Sallermas, sorry for double posting, but in case my question drops to the bottom of the forum abyss, which of the calibration tools would you recommend? I mean, if you get a Spyder 3 Pro, would the calibration be any less accurate that the Elite, or does the Elite just have extra bells and whistles that you might not use? Also, the LaCie BlueEye is what's used for the reviews on TFT central. I've never really used any of these magic boxes before, and would appreciate any info anyone had
The Spyder3 packages feature the same hardware device, just different software packages. calibration results should be the same really in terms of accuracy, but the features, options and reporting functions will vary. The LaCie Blue Eye package is a different hardware tool, and features all the top end reportuing graphs you see in the reviews there (dE, gamut etc). If you want a cheaper version, the X-rite i1 display 2 is the same hardware, but different software. it still gives excellent results, but you wont get the reporting features that LaCie's package offers. depends if you really need those though
The problem you are seeing is the "wide-gamut" snake oil. The reason your 2405 looked better is that it had the standard 72% NTSC gamut. The Dell 2408 has way overcooked colours out-of-the-box as it can physically display a wider-range of reds and greens. This means that bar calibrating in the factory (and adding £££ to the cost, ignoring the fact that you should recalibrate often) you're stuck with getting a colorimeter to sort out the mess you've been landed in.

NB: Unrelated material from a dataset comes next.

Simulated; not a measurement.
{"formula": "FeIr4Zn2Ge", "space_group": "P4/mmm", "property": "Bader charges", "method": {"name": "r²SCAN, with Bader's analysis of the density", "program": "our DFT code", "known_error": "In our tests on over 100 crystals, our DFT code's and VASP's mean charges of an element differed by 0.01 e in the median, and by about 0.3 e at most, in perchlorates, where our DFT code's match a calculation with all the electrons."}, "notes": ["A Bader charge is not an oxidation state: in a salt it's usually smaller, and in an alloy it also counts how the atoms share the space.", "Our own script averages the atoms' charges, and gives any maximum of the density on a bond between two like atoms of a non-metal or metalloid to those atoms.", "Electrons between the atoms, as in an electride, count as an atom's unless the density has a maximum there.", "The values leave out spin–orbit coupling.", "The remaining notes are on the crystal's structure and ground state.", "r²SCAN puts the magnetic metals Cr, Fe and Co too low in energy beside many of their compounds, so one that has been made can seem unstable, most of all where that element is among its competing phases.", "r²SCAN can give a metal moments that are too large, or that the real one lacks, and can choose the wrong order."], "values": {"mean_charges_e": {"Fe": 0.91, "Ir": -0.73, "Zn": 0.63, "Ge": 0.75}, "mean_basin_volumes_Å3": {"Fe": 9.3, "Ir": 17.4, "Zn": 9.4, "Ge": 10.8}}, "structure": {"cell": {"a": 4.252, "c": 6.007}, "sites": [["Fe", "1a", 0, 0, 0], ["Ir", "4i", 0, 0.5, 0.2536], ["Zn", "1b", 0, 0, 0.5], ["Zn", "1c", 0.5, 0.5, 0], ["Ge", "1d", 0.5, 0.5, 0.5]], "relaxed_in": "r²SCAN", "starting_structure": "a calculated one from the Open Quantum Materials Database"}, "ground_state": {"method": "r²SCAN", "program": "our DFT code", "energy_above_hull_meV_per_atom": 7, "magnetic_order": "ferromagnetic"}, "run_times": {"this_property": ["Our DFT code, r²SCAN single point with Bader charges (8 atoms, 1,024 k-points, spin-polarised): 94 s on 4 vCPUs (AMD EPYC)."]}}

This is why I don't believe that high-gamut monitors have a place in the mid-range line-ups, it's just being forced on us because it's a bigger number in the spec box when comparing against another monitor.
I agree. Once calibrated they can be good, but without, they can add problems to most normal users.
I do need this monitor for web/graphic design, as well as gaming obv. That's why I wondered if calibration would help, because it really seems to in the TFT Central reviews. However, I've had this nagging in the back of my head if going to all this effort for web-based design is worth it, because even though I may have a nigh accurate display after all this, 99.99% of people out there don't. So it may just all have gone to waste.
i'd disagree with that reallly. while there are a fair few reports of issues with the 2408WFP, it is only effecting a small number really in the larger picture.....there are bound to be many many more perfectly happy customers. there's even fewer reports than there was with the 2407WFP-HC black ghosting issue really.